Taking site photos, writing a computer program, and loading all information into a computer normally takes six to eight weeks, Ms. Cory said. Then the actual simulation has to be squeezed into a busy schedule at the FAA's computer lab in Atlantic City, N.J., she said.
“With so many air traffic control tower replacement projects nationally, the list has to be prioritized and accomplished within the constraints of congressional funding each year,” Ms. Cory said.
Aides to U.S. Rep. Marcy Kaptur said the Toledo Democrat is arranging the meeting with FAA administrator Marion Blakey and Mr. Hartung.
“Delays in finalizing a plan for Toledo's new tower are certainly compounded by the revamping of the FAA post-9/11 and serious budgetary constraints at the federal level,” Miss Kaptur said in a statement. “Nonetheless, Toledo's proposal to finance construction of its own tower and allow the FAA to lease it back is innovative and must be put on the FAA's front burner.”

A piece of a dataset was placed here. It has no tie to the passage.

Relaxed structures: Ag2Cr3TaS8

One point defect at a time was put into Ag2Cr3TaS8: S vacancy (next to 2 Ag and 3 Cr); Cr vacancy (site 1 of 2); H interstitial. The perfect cell has 28 atoms. Its lattice was held, and the atoms relaxed.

Traditional FAA construction funding for the project is unlikely before fiscal year 2006, which begins Oct. 1, 2005, Ms. Cory said. While a construction lease-back arrangement “is being evaluated to accelerate project funding,” the spokesman said, “the FAA has made no final decision on the issue of a construction lease-back project for this location.”
Interest in a new control tower started with air traffic controllers who said the current facility subjects controllers to sun glare on bright days because it faces south and is so short that they can't see the west end of the main runway.
The tower is perched 52 feet above the ground atop Toledo Express's passenger terminal.
David Gioffre, president of the National Association of Air Traffic Controllers' Toledo local, said construction several years ago of the terminal's East Concourse partially obstructs the tower's view of the north end of the airport's crosswind runway too.
The proposed new tower would have a floor elevation of 134 feet, and an overall height of 160 feet, and be on the south side of the airfield near BAX Global's cargo hub.
The limited view from the current tower doesn't pose a safety threat at the airport, Mr. Gioffre said, but it does impede efficiency. If controllers could see every corner of the airfield, they could authorize certain aircraft taxiing maneuvers that would get airplanes into take-off position faster, he said.
“I'm not going to point any fingers, but it's kind of gotten old, all the different reasons” for delay, Mr. Gioffre said.
The recent start of monthly teleconferences between the port authority, the FAA, and the controllers' union suggests the project has taken on a higher priority, he added.